Inversion formula and range conditions for a vector multi-interval finite Hilbert transform in $L^2$

TL;DR

This paper derives explicit inversion formulas and range conditions for a vector multi-interval finite Hilbert transform with specific matrix structures, proving solution uniqueness and connecting to Riemann-Hilbert problems.

Contribution

It provides the first explicit inversion formulas and range conditions for the vector finite Hilbert transform in cases of symmetric positive definite and uniform matrices, including solution uniqueness.

Findings

Explicit inversion formulas derived for specific matrix cases.

Range conditions established for solution existence.

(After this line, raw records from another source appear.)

Q: What does ML-PBEsol + SOC give for Pt$_{3}$Zn in Pm$\bar{3}$m?
A: The resistivity at 300 K is 20 μΩ cm.

Task: estimate the ML-r²SCAN result for a dilute solid solution of yttrium in Ni.
Answer: heat of solution from its element 0.7 eV

Task: estimate the ML-r²SCAN result for Sr$_{3}$CuAl$_{4}$ in Pmma.
Answer: predicted band gap 0.0 eV

Q: What does ML-RPBE give for a GaAlO$_{2}$(010) slab in P2/c?
A: The adsorption energy of O by RPBE is 0.8 eV.

Q: What does ML-r²SCAN give for Sc$_{2}$LuOs$_{2}$ in Immm?
A: The shear modulus is 46 GPa.

Task: estimate the ML-r²SCAN result for the (110) surface of ScGaN2 in Pmc21.
Answer: ionization potential 4.7 eV

Task: estimate the ML-r²SCAN result for Ba$_{2}$Sn$_{4}$Ge$_{3}$As in P$\bar{4}$m2.
Answer: bulk modulus 46 GPa

Task: estimate the ML-r²SCAN result for Rb$_{6}$LuAlB$_{4}$O$_{12}$ in C2/m.
Answer: mean electron effective mass 0.5 electron masses

Q: What does ML-r2SCAN+rVV10 with HSE06 band edges give for the point defect $\mathrm{V_{As}}$ in Fr$_{2}$K$_{4}$Tl$_{3}$Sb$_{2}$As in P2$_{1}$ (in the growth that favours it most) (remark: further charges may be stable)?
A: The formation energy with Fermi level in mid gap is 0.7 eV.

Task: estimate the ML-r2SCAN+rVV10 result for amorphous Ti54B24Nb12W10 oxide (remark: a learned potential made the glass).
Answer: density 3.9 g/cm³

Q: What does ML-HSE06 give for the point defect $\mathrm{S_{Cd}}$ in HgCd$_{2}$S$_{3}$ in Imm2 (remark: further charges may be stable)?
A: The transition level above valence band (0/-1) is 1.4 eV.

Task: estimate the ML-r²SCAN result for amorphous Ga$_{0.63}$Al$_{0.24}$Sc$_{0.13}$O$_{x}$N$_{y}$ (N/(N+O) = 0.27) (remark: a learned potential made the glass).
Answer: formation energy -2.1 eV/atom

Proved injectivity of the transform.

Abstract

Given $n$ disjoint intervals $I_j$, on $\mathbb R$ together with $n$ functions $\psi_j\in L^2(I_j)$, $j=1,\dots n$, and an $n\times n$ matrix $\Theta$, the problem is to find an $L^2$ solution $\vec \varphi= {\rm Col} (\varphi_1,\dots, \varphi_n)$, $\varphi_j \in L^2(I_j)$ to the linear system $\chi\Theta \mathcal H \vec \varphi = \vec\psi$, where $\mathcal H = {\rm diag} (\mathcal H_1 ,\dots, \mathcal H_n)$ is a matrix of finite Hilbert transforms and $\chi=\text{diag}(\chi_1,\dots,\chi_n)$ is a matrix of the corresponding characteristic functions on $I_j$, and $\vec \psi={\rm Col} (\psi_1,\dots,\psi_n)$. Since we can interpret $\chi\Theta \mathcal H \vec \varphi$ as a generalized vector multi-interval finite Hilbert transform, we call the formula for the solution as "the inversion formula" and the necessary and sufficient conditions for the existence of a solution as the "range conditions". In this paper we derive the explicit inversion formula and the range conditions in two specific cases: a) the matrix $\Theta$ is symmetric and positive definite, and; b) all the entries of $\Theta$ are equal to one. We also prove the uniqueness of solution, that is, that our transform is injective. When the matrix $\Theta$ is positive definite, the inversion formula is given in terms of the solution of the associated matrix Riemann-Hilbert Problem. We also discuss other cases of the matrix $\Theta$.